The UK Must Play to its Strengths in its Response to the Inflation Reduction Act

 
 

Joe Biden’s Inflation Reduction Act is a shot in the arm for the green economy in the US - but nowhere else. Providing huge subsidies to green products only if they bear a ‘Made in America’ tag has ruffled feathers and provoked responses across the Atlantic. The EU is relaxing its commitment to free and open markets and boosting subsidies for clean technologies.

So, how should the UK respond? Without the fiscal might of the US federal government or the economic clout of the European single market, the world’s largest economy, the UK’s best hope of becoming a clean energy superpower is to play to our strengths. 

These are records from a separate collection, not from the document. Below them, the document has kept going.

Calculated properties

We ran DFT-PBEsol on CuAu-ordered Ga₀.₅Al₀.₅N (space group #115) and found that its CBM effective mass is 0.25 m_0.
We ran DFT-PBE on CoNi4Si10 (space group C2/m) and found that its mean atomic volume is 13.2 A^3/atom.
We ran PBE+D4 on Ga₄CdAu (space group #31) (remark: doubtful: it includes the strain energy of another functional's geometry) and found that its formation energy is -0.02 eV atom⁻¹.
When Li₂GeMoO₆ (space group #148) ([112̄0], [11̄00] shear strain component = +4.5%) is calculated with MS2, the E(ε) − E(0) is 7.547 meV/atom and the shear stress is 5.616 GPa.
We ran DFT-PBEsol on 15R-SiC (space group R3m) and found that its softest optical mode frequency at q = 0 (negative if unstable) is 161.4 1/cm, its mean clamped-ion dielectric constant is 7.185, its n∞ (orientational average) is 2.680 and its birefringence (ne − no) is 0.052. Measurements on it find an electronic permittivity of 6.52 (15R, in the basal plane, 300 K) and a refractive index of 2.6879 (15R, at 616 nm, along c, prism minimum deflection). Measurements on SiC (15-layer polytype, R3m) find a size of the birefringence of 0.0474 (doped, at 584 nm, interference fringes in a prism).
We ran LAK on a two-dimensional structure of ordered Hf₀.₅Zr₀.₅S₂ and found that its EA is 5.14 eV.
When VLi₈O₆ (space group #148) (biaxial ε∥ = +1%, (0001) plane) is calculated with DFT-PBE, the magnetization M is 0.07 Bohr magnetons per atom.
We ran MACE-MPA-0 (machine-learned potential) on ordered Al₀.₇₅In₀.₂₅P (space group #38) (Ima2-ordered) and found that its mean atomic volume is 22.1 A^3/atom.
When WNbTe₄ (space group #31) (biaxial ε∥ = +2.4%, (100) plane) is calculated with DFT-PBE, the average DOS within approximately ±0.4 eV of the Fermi level is 0.391 states/eV per atom.
When CaGa2Se4 (space group I-4) is calculated with DFT-PBE, the elastic-constant Debye temperature TD is 172.0 K.
When PdPtSi₂ (space group #31) (uniaxially strained by +2.4% along [100]) is calculated with DFT-PBEsol, the theoretical band-gap energy is 0.00 eV.
We ran HSE03 on Mn₃BN₃ (space group #123) and found that its theoretical band-gap energy is 0.00 eV.
When TaMoC2 (space group P4/mmm) is calculated with DFT-PBE, the elastic stiffness c13 is 135.7 GPa, the elastic stiffness c33 is 687.9 GPa, the elastic stiffness c44 is 166.7 GPa, the Poisson's ratio (Hill) is 0.244, the polycrystalline longitudinal sound velocity is 7.226 km s⁻¹ and the transverse wave speed cT in a polycrystalline solid is 4.207 km s⁻¹.
We ran DFT-PBEsol on ordered In₀.₅Al₀.₅Bi (space group #160) (biaxial ε∥ = -0.8%, (0001) plane) and found that its E(ε) − E(0) is 1.269 meV/atom and its mean biaxial stress (tension positive) is -0.644 GPa.
When hcp Y (space group P63/mmc) (+1.2% biaxial strain in the (0001) plane) is calculated with DFT-r2SCAN, the average DOS within approximately ±0.2 eV of the Fermi level is 1.847 states/eV per atom, the average vF is 2.857 10⁵ m/s, the E(ε) − E(0) is 2.609 meV/atom and the mean biaxial stress (tension positive) is 1.114 GPa.
We ran DFT-r2SCAN on Nb₃Zr₂N₅ (space group #166) (at a pressure of 3 GPa) (remark: doubtful) and found that its average DOS within approximately ±0.2 eV of the Fermi level is 0.441 states/eV per atom.
We ran PET-OMat-S (machine-learned potential) on Be4La2YScO10 (space group P1) (-2% uniaxial strain along [001]) and found that its mean atomic volume is 11.0 A^3/atom.
We ran PBE+rVV10L on MoZrLi₂O₆ (space group #146) and found that its theoretical Eg (direct) is 2.771 eV.
When Rb2SnAs2 (space group Ibam) is calculated with DFT-PBEsol, the harmonic average of the effective mass of holes over crystal directions is 1.020 m_0.
When bcc Ag is calculated with SCC-DFTB (tight binding), the K0 is 107 GPa. In the lab, Ag (Fm-3m) shows a bulk modulus of 100.7 GPa (298 K, isothermal).
When LaScO₃ (space group #155) is calculated with DFT (LDA) (remark: doubtful: it includes the strain energy of another functional's geometry), the formation energy is -3.72 eV atom⁻¹.
We ran SevenNet-l3i5 (machine-learned potential) on Bi₂LaCsO₇ (space group #123) and found that its K0 is 58 GPa.
We ran DFT-PBE on S (space group #154) (remark: doubtful) and found that its unit cell dimension a is 5.031 angstrom.
When Tl2Ga2SSe3 (space group P3m1) is calculated with DFT (LDA), the mean atomic volume is 25.6 A^3/atom.
We ran DFT-r2SCAN on InAg₄ (space group #187) (biaxial ε∥ = +2.4%, (0001) plane) and found that its average DOS within approximately ±0.2 eV of the Fermi level is 0.246 states/eV per atom.
We ran DFT-PBE on Mg₂SrSb₂ (space group #164) and found that its mass per unit volume is 4.093 g cm⁻³, its mean NN distance is 2.994 angstrom, its unit cell dimension a is 4.750 angstrom, its c lattice constant is 7.885 angstrom and its average of the 6 shortest interatomic distances from the Sr site is 3.407 angstrom. As measured, it has a density of 4.2 g/cm³ (Al2CaSi2 type, X-ray density) and a = 4.701, c = 7.822 Å (polycrystal, powder X-ray diffraction).
When CdPbSe₂ (space group #166) is calculated with SevenNet-l3i5 (machine-learned potential), the VRH shear modulus G is 20.94 GPa, the isotropic Young's modulus in the Voigt–Reuss–Hill (VRH) scheme is 56.11 GPa, the elastic stiffness c11 is 83.03 GPa, the elastic stiffness c12 is 45.30 GPa, the elastic stiffness c13 is 45.96 GPa and the elastic stiffness c33 is 84.45 GPa.
We ran WC on Ti₂BiLiO₆ (space group #123) (remark: doubtful: it includes the strain energy of another functional's geometry) and found that its formation energy is -2.49 eV atom⁻¹.
We ran PBE0@PBE on Nb₂Pb₄O₉ (space group #164) (at a pressure of 8 GPa) and found that its theoretical Eg (direct) is 3.842 eV.
When LuScSi2O7 (space group C2) is calculated with DFT-PBE, the mean atomic volume is 12.3 A^3/atom.
When a two-dimensional structure of VSe₂ is calculated with DFT-PBE, the unit cell dimension a is 3.351 angstrom, the mean NN distance is 2.497 angstrom, the geometric thickness (center to center of the outermost atoms) is 3.158 angstrom, the shortest V–neighbor distance in the first coordination shell is 2.497 angstrom and the longest V bond length in the first coordination shell is 2.497 angstrom.
When BiVCoO₆ (space group #102) is calculated with PBE+U, the mean atomic volume is 11.6 A^3/atom.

Since President Biden signed the Act into law in August 2022, 25 new US battery manufacturing projects have been announced - representing $32 billion of capital investment, and 20,000 new jobs. Some electric vehicle manufacturers, such as Arrival, have abandoned plans for operations in the UK and take their activities to the US. Others, such as Ford, are moving EV manufacturing from the UK into the EU.

In the UK, the collapse of Britishvolt has been accompanied by warnings from car manufacturers that their second largest export market - the US - has closed its doors to British-made electric cars. That is bad news indeed: 8 in 10 cars produced in the UK are exported, mostly to the EU or the US. As both these blocs seek to promote or protect their domestic manufacturing, the warning lights are flashing on the dashboard of the UK’s green industrial transition. 

With public debt at 100% of GDP, taxes at their highest for a generation and a budget deficit, the UK cannot hope to out-spend the US Treasury. Last year, the Department for Transport ended grants for electric cars. In November, the Chancellor announced that from 2025, electric car owners will start paying road tax at £165 per year. Far from putting more public money into electric cars, the UK Treasury is eying them up and licking its lips.

To respond to the Inflation Reduction Act, the UK should play to its strengths: an ability to pass laws, a framework Climate Change Act, and a civil service that is experienced at designing policies that harness the power of markets for the public good. This is how the UK has driven decarbonisation of the power sector. When the Climate Change Act 2008 was passed, wind power produced around 1% of electricity in the UK; now it is a quarter. The little-known revolution in the way we produce electricity has a yet lesser-known founding father: a market-based policy known as the Renewables Obligation (RO).

The success of the RO is instructive. It obliged all electricity generators to produce more clean power. If they could or would not, they had to purchase a credit, the proceeds of which were recycled back into clean competitors. Before they closed for good, Britain’s coal furnaces not only powered homes, they provided the capital that laid the foundations for an era of cheap, clean and plentiful electricity that is currently being built.

The RO’s success can and should be replicated to divert capital towards sustainable objectives. But we should ignore the siren call of carbon offsets with vague and unaccountable claims about carbon saved by other means. In a well-functioning carbon market, the polluter must not only pay, but pay for the most direct clean alternatives. 

The Climate Change Act contains seldom-used provisions that allow ministers to create these trading schemes. The government has committed to introduce such a scheme for electric vehicles, and there are (dare I say oven-ready?) plans for a market-based scheme to support sales of clean cars and vans, known as a Zero Emissions Vehicle Mandate (ZEV Mandate). The scheme could also be adapted to favour electric cars containing UK-made batteries, if necessary. Either way, stimulating electric vehicle sales stimulates battery manufacturing; the difficulties of transporting batteries long distances means that there will always be compelling logistical and financial reasons to manufacture them near to where the vehicles are sold. 

Sadly these proposals are gathering dust on the Transport Secretary’s desk. Now is the time to dust them down and improve them in light of developments in America. Rather than acting as an ‘insurance policy’ to meet carbon budgets, as some officials have suggested, they should form the core of the UK’s approach to get UK battery manufacturing out of reverse by driving up demand for those vehicles. Not only would this create jobs, it would accelerate the rollout of a technology that will reduce logistics costs for businesses and the cost of motoring for individuals, reducing inflation, not to mention satisfying the moral imperatives of clean air and climate stability.

The ZEV mandate should be just the beginning. Ministers should look at finding new ways for the purveyors of fossil fuels, to use their huge profits to fund clean alternatives. Oil companies selling petrol should be obliged to fund the UK’s EV charging roll-out. Gas companies should be financing heat pumps, and so on. The US’s industrial policy cannot be out-gunned, but it can be out-smarted. Climate activists used to argue for these schemes just to achieve emissions reductions. Now, these schemes are essential to the economic and industrial future of the country; we cannot afford to wait.